Have you ever wondered what the Milky Way galaxy would look like if we could warp into intergalactic space and look back at it from the outside? These two infrared views of Messier 83 from NASA's Spitzer Space Telescope may give us a clue.

Spitzer's double-take shows us two different ways of representing the infrared colors in this spectacular spiral galaxy. For one thing, it's easy to see why colloquially it is known as the "Southern Pinwheel" due to its striking whirl that is very similar to the more northerly "Pinwheel" galaxy Messier 101.

Like the Milky Way, Messier 83 is classified as a barred spiral galaxy due to the bar-like pattern of stars that run through its center. This bar region is more interesting in the infrared since we can also see the open "s" shaped curve of dust cutting through the more linear stellar bar.

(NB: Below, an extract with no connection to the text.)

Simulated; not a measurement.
{"formula": "Sc3Mg2Ni3", "space_group": "P6_3/mcm", "property": "optical response and colour of a metal", "method": {"name": "r²SCAN", "program": "dft", "known_error": "In our tests on 21 metals, its reflectance near 633 nm missed the measured one by 4 percentage points in the median, but by 19 to 28 in copper, TiN and AuAl₂, and in an earlier test by 38 in VN."}, "notes": ["The spectrum is that of independent particles, without local fields or spin–orbit coupling. The free electrons' damping isn't calculated, but taken as 0.1 eV. The transitions between bands are smeared by 0.1 eV, and their lifetimes, which would smooth peaks and dips, are left out.", "A reflectance is a flat surface's at normal incidence, and the colour is that of its mirror reflection in daylight. They and ε are means over polarisations. The film is free-standing and has that mean ε, and the sunlight is AM1.5G. The sphere is far smaller than the wavelength, and a value for a range is a mean over photon energy.", "The lowest plasmon is taken as the first energy at which ε₁ rises through zero with an ε₂ under 2, or under 5 if that zero is sharp. The strongest peak of energy loss can lie far higher. Over 8 eV ε₁ often grazes zero, so the plasmon can be many eV wide, and another zero could have counted. Its energy hasn't been tested against measurement."], "values": {"unscreened_plasma_energy_of_free_electrons_eV": 2.94, "least_unscreened_plasma_energy_over_polarisations_eV": 2.78, "polarisation_of_plasmon_and_onset": "none, as they are those of the mean ε", "lowest_plasmon_eV": 12.63, "interband_onset_eV": null, "reflectance_percent": {"450 nm": 54, "550 nm": 54, "633 nm": 60, "650 nm": 61}, "permittivity_at_633_nm": {"ε1": -6.9, "ε2": 17}, "interband_ε2": {"0.5 eV": 73, "0.75 eV": 63, "1 eV": 51, "1.25 eV": 27, "1.5 eV": 25, "2 eV": 16, "3 eV": 12, "5 eV": 4.9}, "plasmonic_quality_−ε1/ε2_at_633_nm": 0.4, "colour_CIELAB": {"L*": 79, "a*": 3, "b*": 2, "C*": 3}, "sunlight_absorbed_by_an_opaque_piece_percent": 37, "daylight_through_a_10_nm_film_percent": 28, "width_of_hyperbolic_range_eV": 0.0, "absorption_of_a_small_sphere_in_water_um2_per_um3": {"400 to 700 nm": 19, "700 to 1350 nm": 5.0}, "mean_interband_ε2_from_800_to_2500_nm": 46}, "structure": {"cell": {"a": 7.687, "c": 5.386}, "sites": [["Sc", "6g", 0.2665, 0, 0.25], ["Mg", "4d", "1/3", "2/3", 0], ["Ni", "6g", 0.611, 0, 0.25]], "relaxed_in": "r²SCAN", "starting_structure": "a guess, made by putting other elements into a known structure and scaling its cell"}, "ground_state": {"method": "r²SCAN", "program": "dft", "energy_above_hull_meV_per_atom": 76, "magnetic_order": "none"}, "notes_on_the_results": {"notes": ["The free electrons' plasma energy is 2.94 eV (3.0 across c and 2.8 along c). With the transitions between bands, the lowest plasmon lies at 12.63 eV, where the mean ε₁ rises through zero and ε₂, with the free electrons' part, is 0.65.", "The mean ε₂ of the transitions between bands is already over 1 at 0.3 eV, the lowest energy that is looked at, so no onset is given. A clear window, in which it stays under 1 just above the plasmon, is looked for only where the plasmon lies under 5 eV.", "At 633 nm, depending on the polarisation, it reflects 57% across c and 66% along c, a contrast of 8 points by the unrounded values.", "The absorption of a small sphere of it in water has no strong, clear peak between 0.5 and 5 eV, but rises to 109 μm² per μm³ by 5 eV. The sphere's plasmon needs ε₁ near −3.5 and a small ε₂.", "From 0.59 eV to 0.91 eV, ε₁ is negative for one polarisation and positive for another. But to count as hyperbolic it has to be larger in size than ε₂ in both, and no such range is 0.05 eV wide. Within that stretch it comes nearest at 0.81 eV, where ε is −23 + 67i across c and 25 + 66i along c."]}, "run_times": {"this_property": ["r²SCAN single point with independent-particle optics (16 atoms, 288 k-points, 251 bands, k·p interpolation between the k-points): 10 min on 4 vCPUs (Intel Xeon)."]}}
As a rough test of energies, one molecule's ligand exchanges in r²SCAN+rVV10 released this share of a whole cycle's measured heat, which includes the film's condensation: 72% for Al₂O₃. RPBE has no dispersion term, so can put a state that dispersion binds, as it does a large adsorbed molecule, far too high. The methods' agreement is therefore also counted without it. A value “on a cluster” is a hybrid's on the slab, corrected to the named method on a cluster that is cut from it, and so isn't independent of that hybrid's."], "members": [{"member": "SiMe₂(NMe₂)₂", "r²SCAN+rVV10": -0.6, "CCSD(T) on a cluster": -0.64, "HSE06-D3(BJ)": -0.65, "rev-vdW-DF2": -0.53, "RPBE": 0.31, "ωB97M-V": -0.64}, {"member": "SiMe₃(NMe₂)", "r²SCAN+rVV10": -0.54, "CCSD(T) on a cluster": -0.57, "HSE06-D3(BJ)": -0.62, "rev-vdW-DF2": -0.5, "RPBE": 0.2, "ωB97M-V": -0.57}, {"member": "SiMe₃Cl", "note": "Its own record lists a doubt.", "r²SCAN+rVV10": -0.44, "CCSD(T) on a cluster": -0.47, "HSE06-D3(BJ)": -0.51, "rev-vdW-DF2": -0.4, "RPBE": 0.16, "ωB97M-V": -0.47}], "agreement": {"margin": 0.03, "all methods but CCSD(T) on a cluster and RPBE": {"on_each_member's_sign": {"agree": 3, "disagree": 0}, "on_each_pair's_order": {"agree": 2, "disagree": 0, "too_close_to_tell": 1}}, "all methods": {"on_each_member's_sign": {"agree": 0, "disagree": 3}, "on_each_pair's_order": {"agree": 0, "disagree": 3}}, "HSE06-D3(BJ) against r²SCAN+rVV10": {"on_each_member's_sign": {"agree": 3, "disagree": 0}, "on_each_pair's_order": {"agree": 2, "disagree": 0, "too_close_to_tell": 1}, "mean_difference": -0.0667, "mean_absolute_difference_as_percent_of_the_mean_size": 12.7, "mean_absolute_difference_in_changes_between_members_as_percent_of_their_mean_size": 18.7}, "rev-vdW-DF2 against r²SCAN+rVV10": {"on_each_member's_sign": {"agree": 3, "disagree": 0}, "on_each_pair's_order": {"agree": 2, "disagree": 0, "too_close_to_tell": 1}, "mean_difference": 0.05, "mean_absolute_difference_as_percent_of_the_mean_size": 9.5, "mean_absolute_difference_in_changes_between_members_as_percent_of_their_mean_size": 18.7}, "ωB97M-V against r²SCAN+rVV10": {"on_each_member's_sign": {"agree": 3, "disagree": 0}, "on_each_pair's_order": {"agree": 3, "disagree": 0}, "mean_difference": -0.0333, "mean_absolute_difference_as_percent_of_the_mean_size": 6.3, "mean_absolute_difference_in_changes_between_members_as_percent_of_their_mean_size": 6.3}, "CCSD(T) on a cluster against r²SCAN+rVV10": {"on_each_member's_sign": {"agree": 3, "disagree": 0}, "on_each_pair's_order": {"agree": 3, "disagree": 0}, "mean_difference": -0.0333, "mean_absolute_difference_as_percent_of_the_mean_size": 6.3, "mean_absolute_difference_in_changes_between_members_as_percent_of_their_mean_size": 6.3}, "RPBE against r²SCAN+rVV10": {"on_each_member's_sign": {"agree": 0, "disagree": 3}, "on_each_pair's_order": {"agree": 0, "disagree": 3}, "mean_difference": 0.75, "mean_absolute_difference_as_percent_of_the_mean_size": 142.4, "mean_absolute_difference_in_changes_between_members_as_percent_of_their_mean_size": 193.8}}}, {"quantity": "the reaction energy, in eV", "methods_and_checks": ["Plane-wave PAW DFT on slabs in the DFT code, with no zero-point terms. A learned potential proposed the structures, r²SCAN+rVV10 converged them, and any other method is a single point on those. This sort of step missed our check against measurements. Against 4 measured apparent activation energies, of silanes with silica's OH and of water with Al–CH₃, with zero-point terms added, r²SCAN+rVV10 was off by 0.27 eV on average (31% of their mean size), and too low in 2. On the same structures the error was 0.26 eV (30%) in HSE06-D3(BJ), 0.28 eV (33%) in rev-vdW-DF2, 0.48 eV (56%) in RPBE. Of 5 differences over 0.3 eV between those cases, r²SCAN+rVV10 had the right sign in 3, and was off by 0.45 eV (55%) on average. One reference was measured in supercritical CO₂, and one is our slope through two measured rates. No barrier of a metal precursor, or on a nitride, was checked. As a rough test of energies, one molecule's ligand exchanges in r²SCAN+rVV10 released this share of a whole cycle's measured heat, which includes the film's condensation: 72% for Al₂O₃. RPBE has no dispersion term, so can put a state that dispersion binds, as it does a large adsorbed molecule, far too high. The methods' agreement is therefore also counted without it. A value “on a cluster” is a hybrid's on the slab, corrected to the named method on a cluster that is cut from it, and so isn't independent of that hybrid's."], "members": [{"member": "SiMe₂(NMe₂)₂", "r²SCAN+rVV10": -1.12, "CCSD(T) on a cluster": -1.21, "HSE06-D3(BJ)": -1.18, "rev-vdW-DF2": -0.98, "RPBE": 0.07, "ωB97M-V": -1.17}, {"member": "SiMe₃(NMe₂)", "r²SCAN+rVV10": -1.18, "HSE06-D3(BJ)": -1.25, "rev-vdW-DF2": -1.07, "RPBE": -0.24, "ωB97M-V": -1.23}, {"member": "SiMe₃Cl", "note": "Its own record lists a doubt.", "r²SCAN+rVV10": -1.06, "CCSD(T) on a cluster": -1.12, "HSE06-D3(BJ)": -1.19, "rev-vdW-DF2": -1.0, "RPBE": -0.38, "ωB97M-V": -1.08}], "agreement": {"margin": 0.03, "all methods but CCSD(T) on a cluster and RPBE": {"on_each_member's_sign": {"agree": 3, "disagree": 0}, "on_each_pair's_order": {"agree": 2, "disagree": 0, "too_close_to_tell": 1}}, "all methods": {"on_each_member's_sign": {"agree": 2, "disagree": 1}, "on_each_pair's_order": {"agree": 1, "disagree": 2}}, "HSE06-D3(BJ) against r²SCAN+rVV10": {"on_each_member's_sign": {"agree": 3, "disagree": 0}, "on_each_pair's_order": {"agree": 2, "disagree": 0, "too_close_to_tell": 1}, "mean_difference": -0.0867, "mean_absolute_difference_as_percent_of_the_mean_size": 7.7, "mean_absolute_difference_in_changes_between_members_as_percent_of_their_mean_size": 58.3}, "rev-vdW-DF2 against r²SCAN+rVV10": {"on_each_member's_sign": {"agree": 3, "disagree": 0}, "on_each_pair's_order": {"agree": 2, "disagree": 0, "too_close_to_tell": 1}, "mean_difference": 0.103, "mean_absolute_difference_as_percent_of_the_mean_size": 9.2, "mean_absolute_difference_in_changes_between_members_as_percent_of_their_mean_size": 66.7}, "ωB97M-V against r²SCAN+rVV10": {"on_each_member's_sign": {"agree": 3, "disagree": 0}, "on_each_pair's_order": {"agree": 3, "disagree": 0}, "mean_difference": -0.04, "mean_absolute_difference_as_percent_of_the_mean_size": 3.6, "mean_absolute_difference_in_changes_between_members_as_percent_of_their_mean_size": 25.0}, "RPBE against r²SCAN+rVV10": {"on_each_member's_sign": {"agree": 2, "disagree": 1}, "on_each_pair's_order": {"agree": 1, "disagree": 2}, "mean_difference": 0.937, "mean_absolute_difference_as_percent_of_the_mean_size": 83.6, "mean_absolute_difference_in_changes_between_members_as_percent_of_their_mean_size": 425.0}, "CCSD(T) on a cluster against r²SCAN+rVV10": {"on_each_member's_sign": {"agree": 2, "disagree": 0}, "on_each_pair's_order": {"agree": 1, "disagree": 0}, "mean_difference": -0.075, "mean_absolute_difference_as_percent_of_the_mean_size": 6.9, "mean_absolute_difference_in_changes_between_members_as_percent_of_their_mean_size": 50.0}}}]}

This arc of inner dust connects up with the more tightly wound spiral arms in the outer disk, seen here as bright green-red ridges. Some of the hottest regions of star formation show up as reddish-white dots along the spiral arms, with the most vigorous star formation happening in the galaxy's center. Between the main spiral arms we also see a complex webbing of dust that permeates the entire disk.

While Messier 83 is about 15 million light years away, it is actually one of the closest barred spiral galaxies in the sky. This gives astronomers an excellent chance to study a galaxy that, although half as big, seems very similar in structure to our own Milky Way galaxy.

Take a close look at both of these views of Messier 83 and see which is your favorite way of rendering the Southern Pinwheel!